The Smolny had none of the calm architectural grace of the Tauride Palace. Like most girls’ academies of the nineteenth century, it was austere and practical, more like a prison than a place to broaden the mind and uplift the spirit. This austerity seemed to reflect the change of mood among its revolutionary squatters. There was a general air of sternness, of sleepless nights and feverish improvisation inside the Smolny. John Reed said that it ‘hummed like a gigantic hive’. The outer gates were guarded by surly armed guards, who carefully checked the passes of everyone who entered (Trotsky himself was once refused entry when he could not find his pass). The endless vaulted corridors, dimly lit by electric lamps, were lined with resting soldiers and bundles of newspapers. There was a constant rush of people and the sound of their heavy boots on the stone floors echoed thunderously. The air was thick with cigarette smoke; the floors were covered with rubbish; and everywhere there was the smell of urine. Futile signs were hung up on the walls: ‘Comrades, for the sake of your health, preserve cleanliness!’ But no one took any notice. The barrack-like classrooms were filled by the offices of the various revolutionary organizations. On their doors, which constantly opened and shut, were still the old enamel plaques naming the classrooms; but over these hung crude paper signs to inform the passer-by of their new occupants: the Executive Committee of the Petrograd Soviet; the Bureau of the Factory Committees; or the caucus of some political party. The centre of life at the Smolny was the ornate chandeliered ballroom, where the uproarious sessions of the Soviet were held; above the dais, where the executive sat, was a blank space on the wall, from which the Tsar’s portrait had been removed. Downstairs, in the girls’ former refectory, there was always a huge crowd of hungry workers and soldiers; many came to the Smolny for no other reason than to eat. They wolfed down their food, slurped hot tea from tins, and shouted obscenities which the young gentlewomen of the Smolny school could not even have imagined.1

With the Bolshevik Central Committee entrenched in Room 36, the Smolny became a physical challenge to the existence of the Provisional Government.

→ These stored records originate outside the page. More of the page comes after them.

Relaxed structures: Sn2GeSi3N8

One point defect at a time was put into Sn2GeSi3N8: Ge-on-Si antisite (site 2 of 3); Ge-on-Si antisite (site 3 of 3); Ge-on-Sn antisite (site 1 of 2). The perfect cell has 28 atoms. Its lattice was held, and the atoms relaxed.

Sn2GeSi3N8 (Pm), relaxed in PBEsol (VASP):
{"group": "Pm", "cell": {"a": 7.987, "b": 3.093, "c": 8.002, "beta": 117.75}, "sites": [["Ge", "1b", 0.8164, 0.5, 0.5761], ["N", "1a", 0.3571, 0, 0.6799], ["N", "1a", 0.3805, 0, 0.3317], ["N", "1a", 0.6839, 0, 0.0201], ["N", "1a", 0.9615, 0, 0.6345], ["N", "1b", 0.2836, 0.5, 0.0168], ["N", "1b", 0.6645, 0.5, 0.3169], ["N", "1b", 0.6776, 0.5, 0.7121], ["N", "1b", 0.9949, 0.5, 0.2791], ["Si", "1a", 0.6018, 0, 0.7713], ["Si", "1b", 0.4268, 0.5, 0.2555], ["Si", "1b", 0.752, 0.5, 0.1541], ["Sn", "1a", 0.1639, 0, 0.4023], ["Sn", "1a", 0.2356, 0, 0.8496]]}

A neutral Ge-on-Si antisite (site 2 of 3) in Sn2GeSi3N8 (Pm), 28-atom cell, relaxed in PBEsol (VASP):
28
Lattice="0 -6.1861 0 7.9855 0 0.1523 -3.8607 3.0931 7.0092" pbc="T T T"
N 2.175 -4.648 0.176
N 2.175 -1.538 0.176
N 5.367 0 0.249
N 5.322 -3.093 0.285
Si 5.391 -4.64 1.198
Si 5.391 -1.546 1.198
Si 2.407 -4.635 1.872
Si 2.407 -1.551 1.872
N 6.86 -4.63 2.087
N 6.86 -1.557 2.087
N 4.072 -4.641 2.326
N 4.072 -1.545 2.326
N 1.732 -3.093 2.383
N 1.754 0 2.417
Sn -0.265 0 2.804
Sn -0.274 -3.093 2.871
Ge 4.338 -1.562 4.148
Ge 4.338 1.562 4.148
N 5.319 -3.093 4.554
N 5.22 0 4.598
N 0.257 -3.093 4.832
N 0.143 0 4.779
N 2.732 -1.617 5.088
N 2.732 1.617 5.088
Si 1.854 -3.093 5.506
Ge 1.846 0 5.457
Sn -1.356 -3.093 6.01
Sn -1.431 0 6.012

A neutral Ge-on-Si antisite (site 3 of 3) in Sn2GeSi3N8 (Pm), 28-atom cell, relaxed in PBEsol (VASP):
28
Lattice="0 -6.1861 0 7.9855 0 0.1523 -3.8607 3.0931 7.0092" pbc="T T T"
N 2.275 -4.64 0.185
N 5.367 -3.025 0.194
N 2.169 -1.547 0.169
N 5.367 -0.068 0.194
Ge 5.396 -4.64 1.168
Si 5.404 -1.547 1.185
N -1.018 -4.64 1.915
Si 2.404 -4.64 1.888
Si 2.418 -1.547 1.863
N 6.849 -1.547 2.114
N 4.083 -1.547 2.321
N 4.043 -4.64 2.392
N 1.75 -3.084 2.395
N 1.75 -0.009 2.395
Sn -0.248 -3.081 2.85
Sn -0.248 -0.012 2.85
Ge 4.3 -1.547 4.162
Ge 4.304 1.547 4.2
N 5.234 -3.088 4.613
N 5.234 -0.005 4.613
N 0.218 -3.089 4.814
N 0.218 -0.004 4.814
N 2.659 -1.547 5.092
N 2.653 1.547 5.065
Si 1.823 -3.103 5.464
Si 1.823 0.01 5.464
Sn -1.387 -3.094 6.007
Sn -1.387 0.001 6.007

A neutral Ge-on-Sn antisite (site 1 of 2) in Sn2GeSi3N8 (Pm), 28-atom cell, relaxed in PBEsol (VASP):
28
Lattice="0 -6.1861 0 7.9855 0 0.1523 -3.8607 3.0931 7.0092" pbc="T T T"
N 5.416 -3.093 0.299
N 5.384 0 0.252
Si 5.408 -4.647 1.225
Si 5.408 -1.539 1.225
Si 2.434 -4.626 1.774
Si 2.434 -1.56 1.774
N 6.846 -4.659 2.167
N 6.846 -1.528 2.167
N 1.709 0 2.219
N 4.071 -4.668 2.349
N 1.756 -3.093 2.301
N 4.071 -1.519 2.349
Sn -0.22 -3.093 2.805
Sn -0.238 0 2.915
Ge 4.285 -1.528 4.204
Ge 4.285 1.528 4.204
N 5.165 -3.093 4.648
N 5.258 0 4.738
N 0.235 -3.093 4.777
N 0.134 0 4.924
N 2.617 -1.527 5.086
N 2.617 1.527 5.086
Si 1.809 -3.093 5.498
Si 1.778 0 5.553
Sn -1.382 -3.093 5.956
Ge -1.399 0 5.963
N -1.506 -1.445 7.053
N -1.506 1.445 7.053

The crucial meeting of 10 October had placed an armed uprising on the Bolsheviks’ agenda. But they had not set a date. As yet, most of the Bolshevik leaders were still opposed to Lenin’s demand for an immediate insurrection, while some put it off to the distant future. ‘The resolution of 10 October is one of the best resolutions the Central Committee has ever passed,’ declared Mikhail Kalinin, ‘but when this uprising will take place is uncertain — perhaps in a year.’ The ambivalent mood of the streets was the main cause for concern. Everyone sensed a general fatigue and discontent with the Kerenshchina. The war had gone on for far too long, people were fed up queuing half the night for bread, and there was a widespread feeling in the factories and the barracks that the status quo could no longer be endured. But would the Petrograd workers and soldiers ‘come out’ for an uprising? Many remembered the July Days, the loss of workers’ jobs and repressions which followed, and were reluctant to risk another defeat. The Bolshevik Military Organization, which had its pulse on the mood of the capital’s slums, repeatedly warned that while the workers and soldiers were thoroughly disgruntled and sympathized with their slogans, they were not yet ready to come out on the party’s call, though they might take to the streets on the call of the Soviet if it was in danger.